At my brother’s school, many of the students have Myspace pages, where they list information about themselves. My quick survey of the pages reveals nothing particularly prurient, but there is some information that might interest parents. Several students posted surveys where they admit that they’ve tried cigarettes, alcohol, and marijuana. Some students claimed to have fallen in love at least once.
One might think that parents and teachers alike would be heartened to learn that their kids apparently aren’t spending all their free time having oral sex or building homemade meth labs, as some mainstream media outlets might like us to believe. There was nothing wildly alarming on their pages. If anything, visiting Myspace might reassure authority figures and parents that kids today have the same concerns that they did at the same age.
But the administrators at my brother’s school look at it differently. Their survey revealed that a surprising number of their students make snide jokes, use profanities, and acknowledge the existence of sex (heaven forfend!). Two weeks ago, the administrators decided to pull aside a group of students whose Myspace profiles they deemed "most inappropriate” – including my brother. Students were told to censor themselves and expect further school-sponsored surveillance. Those who refused would face "serious disciplinary actions."
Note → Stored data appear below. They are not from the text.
Computed values

a-InGaZnO₄ model prepared by cooling at 3 K/ps, Ga atom (bonded to 4 O; to 5 O without the defect; 3.78 Å from the defect) at interstitial H (charge -1; as a hydroxyl; nearest metals Ga at 2.4 Å, Zn at 2.5 Å, Ga at 2.5 Å, Zn at 2.7 Å and Zn at 2.8 Å) by DFT (r2SCAN) (remark: not checked against measurements; a learned potential made the glass; it may ionize in a larger cell; metals trap two of the electrons, and in HSE06 such forms are almost never as stable as charge +1; includes a lasting rearrangement of the glass; without the cell's charged background, about 0.2 eV higher per unit of positive charge; with the core hole its sign may differ) -> initial-state chemical shift of the Ga 1s binding energy from its mean in the defect-free film 0.46 eV, Ga 1s BE shift (initial state only, same atom, defective minus pristine) 0.14 eV
amorphous Ga-Zn mixed oxide with a molar Ga-to-Zn ratio of 1:2, Ga atom (bonded to 4 O; 3.58 Å from the defect) at interstitial H (charge -1; as H on metal; nearest metals Zn at 1.6 Å, Zn at 1.6 Å, Zn at 2.6 Å, Zn at 2.8 Å and Zn at 3.5 Å) by DFT (r2SCAN) (remark: not checked against measurements; a learned potential made the glass; usually not the lowest form at this charge; includes a lasting rearrangement of the glass; without the cell's charged background, about 0.2 eV higher per unit of positive charge; with the core hole its sign may differ) -> initial-state chemical shift of the Ga 1s binding energy from its mean in the defect-free film 0.07 eV, Ga 1s BE shift (initial state only, same atom, defective minus pristine) 0.31 eV
amorphous phase of In-Ga-Zn-O with 1:3:6 cation stoichiometry, Ga atom (bonded to 4 O; 3.58 Å from the defect) at interstitial H (charge -1; as H on metal; nearest metals Zn at 1.7 Å, Zn at 1.7 Å, Zn at 2.9 Å, Ga at 3.0 Å and Zn at 3.3 Å) by DFT (r2SCAN) (remark: not checked against measurements; a learned potential made the glass; usually not the lowest form at this charge; includes a lasting rearrangement of the glass; without the cell's charged background, about 0.2 eV higher per unit of positive charge; with the core hole its sign may differ) -> initial-state chemical shift of the Ga 1s binding energy from its mean in the defect-free film -0.37 eV, Ga 1s BE shift (initial state only, same atom, defective minus pristine) 0.01 eV
amorphous In-Ga-Zn oxide (In:Ga:Zn = 3:1:2), Ga atom (bonded to 5 O; 2.38 Å from the defect) at an O vacancy (charge 0; the missing O was bonded to 2 In and 1 Ga; nearest metals In at 1.7 Å, In at 2.3 Å, Ga at 2.4 Å, Ga at 3.1 Å and Zn at 3.5 Å) by DFT (r2SCAN) (remark: not checked against measurements; a learned potential made the glass; it may ionize in a larger cell; with the core hole its sign may differ) -> initial-state chemical shift of the Ga 1s binding energy from its mean in the defect-free film 0.18 eV, Ga 1s BE shift (initial state only, same atom, defective minus pristine) 0.32 eV
amorphous Ga-Zn mixed oxide with a molar Ga-to-Zn ratio of 5:1, Ga atom (bonded to 5 O; 3.48 Å from the defect) at an O vacancy (charge +2; the missing O was bonded to 2 Ga and 1 Zn; nearest metals Ga at 2.0 Å, Zn at 2.4 Å, Ga at 2.9 Å, Ga at 3.0 Å and Ga at 3.1 Å) by DFT (r2SCAN) (remark: not checked against measurements; a learned potential made the glass; includes a lasting rearrangement of the glass; without the cell's charged background, about 0.2 eV higher per unit of positive charge; with the core hole its sign may differ) -> initial-state chemical shift of the Ga 1s binding energy from its mean in the defect-free film 0.07 eV, Ga 1s BE shift (initial state only, same atom, defective minus pristine) 0.10 eV
amorphous phase of In-Ga-Zn-O with 1:3:2 cation stoichiometry, Ga atom (bonded to 4 O; 3.80 Å from the defect) at an O vacancy holding one H (charge +1; as H on metal; the missing O was bonded to 1 In and 2 Ga; nearest metals Ga at 1.9 Å, Ga at 1.9 Å, In at 2.7 Å, Zn at 3.4 Å and In at 3.5 Å) by DFT (r2SCAN) (remark: not checked against measurements; a learned potential made the glass; without the cell's charged background, about 0.2 eV higher per unit of positive charge; with the core hole its sign may differ) -> initial-state chemical shift of the Ga 1s binding energy from its mean in the defect-free film 0.18 eV, Ga 1s BE shift (initial state only, same atom, defective minus pristine) 0.04 eV
amorphous Ga-Zn mixed oxide with a molar Ga-to-Zn ratio of 1:1, Ga atom (bonded to 4 O; 2.70 Å from the defect) at an O vacancy holding two H (charge 0; as two H on metals; the missing O was bonded to 2 Ga and 2 Zn; nearest metals Ga at 1.9 Å, Zn at 2.3 Å, Zn at 2.7 Å, Zn at 3.0 Å and Ga at 3.0 Å) by DFT (r2SCAN) (remark: not checked against measurements; a learned potential made the glass; with the core hole its sign may differ) -> initial-state chemical shift of the Ga 1s binding energy from its mean in the defect-free film 0.25 eV, Ga 1s BE shift (initial state only, same atom, defective minus pristine) 0.12 eV
amorphous phase of In-Ga-Zn-O with 4:2:3 cation stoichiometry, Ga atom (bonded to 4 O; 3.82 Å from the defect) at an O vacancy (charge +2; the missing O was bonded to 2 In, 1 Ga and 1 Zn; nearest metals Ga at 2.0 Å, In at 2.1 Å, In at 2.5 Å, Zn at 2.6 Å and Zn at 3.2 Å) by DFT (r2SCAN) (remark: not checked against measurements; a learned potential made the glass; without the cell's charged background, about 0.2 eV higher per unit of positive charge; with the core hole its sign may differ) -> initial-state chemical shift of the Ga 1s binding energy from its mean in the defect-free film 0.08 eV, Ga 1s BE shift (initial state only, same atom, defective minus pristine) 0.02 eV
amorphous In-Ga mixed oxide with a molar In-to-Ga ratio of 1:1, Ga atom (neighbours O at 1.87, 1.90, 1.91, 1.93 and 2.29 Å; nearest metal Ga at 3.10 Å; 3.94 Å from the defect) at an O vacancy (charge +2; the missing O was bonded to 1 In and 2 Ga; nearest metals In at 2.1 Å, Ga at 2.2 Å, Ga at 2.3 Å, Ga at 2.7 Å and Ga at 3.2 Å) by DFT (r2SCAN) (remark: not checked against measurements; a learned potential made the glass; includes a lasting rearrangement of the glass; without the cell's charged background, about 0.2 eV higher per unit of positive charge; with the core hole its sign may differ) -> initial-state chemical shift of the Ga 1s binding energy from its mean in the defect-free film 0.00 eV, Ga 1s BE shift (initial state only, same atom, defective minus pristine) -0.39 eV
amorphous Ga-Zn mixed oxide with a molar Ga-to-Zn ratio of 2:1, Ga atom (bonded to 5 O; 2.52 Å from the defect) at an O vacancy (charge +2; the missing O was bonded to 3 Ga; nearest metals Ga at 2.4 Å, Ga at 2.5 Å, Ga at 2.6 Å, Ga at 2.8 Å and Zn at 3.0 Å) by DFT (r2SCAN) (remark: not checked against measurements; a learned potential made the glass; includes a lasting rearrangement of the glass; without the cell's charged background, about 0.2 eV higher per unit of positive charge; with the core hole its sign may differ) -> initial-state chemical shift of the Ga 1s binding energy from its mean in the defect-free film -0.38 eV, Ga 1s BE shift (initial state only, same atom, defective minus pristine) 0.05 eV
amorphous phase of In-Ga-Zn-O with 2:2:1 cation stoichiometry, Ga atom (bonded to 4 O; 3.90 Å from the defect) at interstitial H (charge -1; as a hydroxyl; nearest metals In at 2.6 Å, In at 2.8 Å, In at 2.9 Å, Ga at 3.0 Å and In at 3.1 Å) by DFT (r2SCAN) (remark: not checked against measurements; a learned potential made the glass; the structure isn't a minimum in HSE06; metals trap two of the electrons, and in HSE06 such forms are almost never as stable as charge +1; includes a lasting rearrangement of the glass; without the cell's charged background, about 0.2 eV higher per unit of positive charge; with the core hole its sign may differ) -> initial-state chemical shift of the Ga 1s binding energy from its mean in the defect-free film 0.01 eV, Ga 1s BE shift (initial state only, same atom, defective minus pristine) 0.14 eV
amorphous phase of In-Ga-Zn-O with 2:1:2 cation stoichiometry, Ga atom (bonded to 5 O; 3.69 Å from the defect) at interstitial H (charge -1; as H on metal; nearest metals Zn at 1.5 Å, Zn at 1.9 Å, Zn at 2.3 Å, In at 2.7 Å and Zn at 3.3 Å) by DFT (r2SCAN) (remark: not checked against measurements; a learned potential made the glass; usually not the lowest form at this charge; includes a lasting rearrangement of the glass; without the cell's charged background, about 0.2 eV higher per unit of positive charge; with the core hole its sign may differ) -> initial-state chemical shift of the Ga 1s binding energy from its mean in the defect-free film 0.30 eV, Ga 1s BE shift (initial state only, same atom, defective minus pristine) 0.31 eV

{"formula": "Al2NiSc", "sg": "No. 63", "case": "single-crystalline, (010) top surface, in-plane current with I ⟂ [100], specularity parameter p = 0 at all surfaces", "xc": "r2SCAN + a Boltzmann size-effect model", "remark": "not checked against measurements; its bulk resistivity comes from a calculation that missed its lab check", "ρ(295 K) of a square wire, w = h = 5 nm [micro-ohm cm]": 69.1, "ρ(295 K) of a square wire, w = h = 10 nm [micro-ohm cm]": 47.6, "ρ(295 K) of a square wire, w = h = 20 nm [micro-ohm cm]": 36.1}
{"formula": "silicon", "case": "complex formed by fluorine in an interstitial position and a substitutional gold atom, charge -1, spin 1/2, about Cs symmetry, nucleus: Si with 4 Si at 2.36 Å, 3.8 Å from the atom with the most spin, mean of 2 alike", "xc": "HSE06", "remark": "sensitive to the k-mesh; rough, as it's sensitive to the k-mesh; the isotropic part lacks core polarization", "²⁹Si a_iso [MHz]": -18.9, "²⁹Si anisotropic hyperfine parameter b (with A∥ = a + 2b) [MHz]": -2.38}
Simulation summary

Q: What does r²SCAN give for IrPt (P4/nmm, no. 129)?
A: The free-carrier plasma energy without interband screening is 7.59 eV, the minimum Drude plasma frequency over polarization directions is 6.65 eV, the plasmonic figure of merit −ε′/ε″ at 633 nm is 0.98, the total solar absorptance of an opaque surface is 19 %, the visible light transmission (VLT) through a 10 nm film is 12 % and the width of the photon-energy range with hyperbolic dispersion is 0.00 eV.

Q: What does r²SCAN give for Co₃Si₂Y (P6/mmm, no. 191)?
A: The free-carrier plasma energy without interband screening is 4.40 eV, the minimum Drude plasma frequency over polarization directions is 2.61 eV, the lowest plasmon excitation energy is 18.75 eV, the plasmonic figure of merit −ε′/ε″ at 633 nm is 0.22, the total solar absorptance of an opaque surface is 43 % and the visible light transmission (VLT) through a 10 nm film is 36 %.

Task: estimate the r²SCAN result for Ag₅Mg₁₂Sr₂ (R3̄m, no. 166).
Answer: free-carrier plasma energy without interband screening 4.15 eV, minimum Drude plasma frequency over polarization directions 3.96 eV, lowest plasmon excitation energy 9.16 eV, plasmonic figure of merit −ε′/ε″ at 633 nm 1.1, total solar absorptance of an opaque surface 22 % and visible light transmission (VLT) through a 10 nm film 32 %

Q: What does r²SCAN give for CuGa₂Pd₉ (P4/mmm, no. 123)?
A: The free-carrier plasma energy without interband screening is 3.96 eV, the minimum Drude plasma frequency over polarization directions is 3.84 eV, the plasmonic figure of merit −ε′/ε″ at 633 nm is 0.49, the total solar absorptance of an opaque surface is 32 %, the visible light transmission (VLT) through a 10 nm film is 23 % and the width of the photon-energy range with hyperbolic dispersion is 0.00 eV.

Q: What does r²SCAN give for CaMg₄Si₃ (P4/mmm, no. 123)?
A: The free-carrier plasma energy without interband screening is 1.99 eV, the minimum Drude plasma frequency over polarization directions is 1.77 eV, the lowest plasmon excitation energy is 13.52 eV, the total solar absorptance of an opaque surface is 56 %, the visible light transmission (VLT) through a 10 nm film is 20 % and the width of the photon-energy range with hyperbolic dispersion is 0.01 eV.

Q: What does r²SCAN give for FeNi₃ (R3̄m, no. 166)?
A: The free-carrier plasma energy without interband screening is 6.85 eV, the minimum Drude plasma frequency over polarization directions is 5.94 eV, the lowest plasmon excitation energy is 11.58 eV, the plasmonic figure of merit −ε′/ε″ at 633 nm is 0.41, the total solar absorptance of an opaque surface is 30 % and the visible light transmission (VLT) through a 10 nm film is 18 %.

Task: estimate the r²SCAN result for Cu₂RhS₂Se (C2/m, no. 12).
Answer: free-carrier plasma energy without interband screening 1.78 eV, minimum Drude plasma frequency over polarization directions 0.83 eV, lowest plasmon excitation energy 19.83 eV, total solar absorptance of an opaque surface 55 %, visible light transmission (VLT) through a 10 nm film 34 % and width of the photon-energy range with hyperbolic dispersion 0.00 eV

Q: What does r²SCAN give for BIr₂MgRh (P4/mmm, no. 123)?
A: The free-carrier plasma energy without interband screening is 4.66 eV, the minimum Drude plasma frequency over polarization directions is 4.61 eV, the lowest plasmon excitation energy is 16.16 eV, the total solar absorptance of an opaque surface is 45 %, the visible light transmission (VLT) through a 10 nm film is 18 % and the width of the photon-energy range with hyperbolic dispersion is 0.00 eV.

Myspace has never been a completely private thing for most of these students; after all, you can search for their profiles and find them instantly even if you are not a registered user. However, the students expected that their Myspace pages existed separately from their in-school persona. Students might occasionally need a space to vent, to shout their opinion into the void. At least one student had a complaint about a particular teacher up on his personal page until the week of the school’s sting. Students rightly expect that once they leave their school, as long as they aren’t breaking the law, they are allowed to behave, dress and think as they choose.
Parents might find looking at their child’s Myspace page helpful. But demanding that students muzzle themselves strikes me as inappropriate authoritarianism.
It’s also wrong to launch an official school program to monitor students’ Myspace pages without informing the students first. Some of the students might have censored themselves and removed information that didn’t cause trouble. After all, who wants the principal to know where you went over the weekend, who you’re dating, and what kind of abrasive music you enjoy making in your spare time?
Lurking around your students’ social lives (and Myspace is indeed a social universe of its own) is not a way to foster trust. Students will be less likely to open up to someone who snoops around without telling them.
Teenagers today lead differently structured lives than they did 50, 25, or even 10 years ago. Authority figures concerned with the doors opened by the Internet should not succumb to sensationalism and prurient reporting. But I’m afraid that "stings" like this will probably soon be part of most high schools’ disciplinary programs.
So my brother will muzzle himself on Myspace from now on, but is it really a good thing to stifle a mechanism that helps teens express themselves? I think not.
Max Kardon graduated from the University of Pennsylvania in 2003 and recently returned from a year teaching English in Thailand.